Problem 1.
Answer these from the text on code generators below.
(a) For what has the writer of the first paragraph used GUI builders a lot?
(b) How many lines long are the little scripts that crank out a few thousand lines of C?
(c) In which language is the short script that generated the code at compile-time?
Problem 2.
List every piece of wording that stands inside parentheses in the text on code generators, in order of appearance.

Text for analysis.
┄┄┄┄┄┄
Using GUI builders, that will generate code for you is a common practice. Thanks to this you don't need to manually create all widgets. You just drag&drop them and the use generated code. For simple widgets this really saves time (I have used this a lot for wxWidgets).
Really, when you are using almost any programming language, you are using a "code generator" (except for assembly or machine code.) I often write little 200-line scripts that crank out a few thousand lines of C. There is also software you can get which helps generate certain types of code (yacc and lex, for example, are used to generate parsers to create programming languages.)
The key here is to think of your code generator's input as the actual source code, and think of the stuff it spits out as just part of the build process. In which case, you are writing in a higher-level language with fewer actual lines of code to deal with.
For example, here is a very long and tedious file I (didn't) write as part of my work modifying the Quake2-based game engine CRX. It takes the integer values of all #defined constants from two of the headers, and makes them into "cvars" (variables for the in-game console.)
http://meliaserlow.dyndns.tv:8000/alienarena/lua_source/game/cvar_constants.c
Here is the short Bash script which generated that code at compile-time:
http://meliaserlow.dyndns.tv:8000/alienarena/lua_source/autogen/constant_cvars.sh
Now, which would you rather maintain? They are both equivalent in terms of what they describe, but one is vastly longer and more annoying to deal with.
┄┄┄┄┄┄
Material provided.
Values estimated by a neural network for possibly hypothetical materials (not simulated directly):

With ML-r²SCAN, we obtain for tetragonal NdGaN2 [I-42d] an ion-clamped dielectric constant of 7.29. Calculations on Mn2VS3 [R32] with ML-GW (G0W0 from HSE06) yield an estimated bandgap of 2.17 eV. With ML-r²SCAN+rVV10 with HSE06 band edges, we obtain for the I-43m Li3NbO4(100)/P4/nmm PrOCl(001) interface (remark: 4f levels left out) a band offset VBM(Li3NbO4) − VBM(PrOCl) of 0.66 eV. Calculations on the I4mm BaSrTi2O6(110) [perovskite (100)]/P4_2/mnm TiO2(110) interface with ML-r²SCAN+rVV10 with HSE06 band edges yield a band offset VBM(BaSrTi2O6) − VBM(TiO2) of 0.08 eV.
Estimates, from a fitted model

# ML-estimated forbidden gap [electron volts]; ML-estimated static dielectric constant
Cl0.8HgI0.2Te: 2.0, 18
Sr3CaIr2O8: 0.44, 14
Sn3AsO5F: 2.7, 18
Cd3Te2H3I4Br: 2.7, 9
Sr4B6O13: 6.4, 7.0
AlTl2PbS4: 1.9, 36
K2LiGaP2: 1.9, 12
Sr5Ge2As2Se12: 1.8, 15
BaK2SiO4: 5.7, 10
RbHfPO5: 6.1, 11
La5As2Se9I3: 1.7, 17
Na2Mn0.2Fe0.8Ge2Se6: 1.7, 10
Ta2V2ZnO11: 2.7, 17
ZnIn1.94Mo0.06Se4 (I-4): 1.8, 11
RbLi2VS4: 2.1, 9
RbPb2Cl5 (I4/mcm): 4.4, 24
CuAl0.21Ga0.79Te2: 1.4, 11
ScPtSn0.03Bi0.97: 0.14, 24
Ba6LaBrO7: 4.2, 22
Si3Sb1.3Bi0.7: 0.38, 21
Mg0.75Mn1.25SiO4 (Pnma): 5.6, 9
BaLa2Hf3O10: 5.1, 24
KTbP4O12: 7.5, 6.5
RuSb0.97As0.03O4: 1.4, 14
Mg1.2Zn0.8TaN3: 2.6, 21
Sr5Ca2Sb5F: 0.9, 17
SrHf0.37Ti0.63O3: 3.3, 90
Ge0.31Si0.69S2: 3.5, 6.9
Rb0.75Ag0.25Ta3Te2O12: 3.8, 38
Ba2ErTaO6: 4.5, 32
Rh2Zn3Se3: 1.1, 16
Bi2Te2.55S0.45: 0.25, 110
┄┄┄┄┄┄
Result 1.
(a) wxWidgets
(b) 200 lines
(c) Bash

Result 2.
- I have used this a lot for wxWidgets
- except for assembly or machine code.
- yacc and lex, for example, are used to generate parsers to create programming languages.
- didn't
- variables for the in-game console.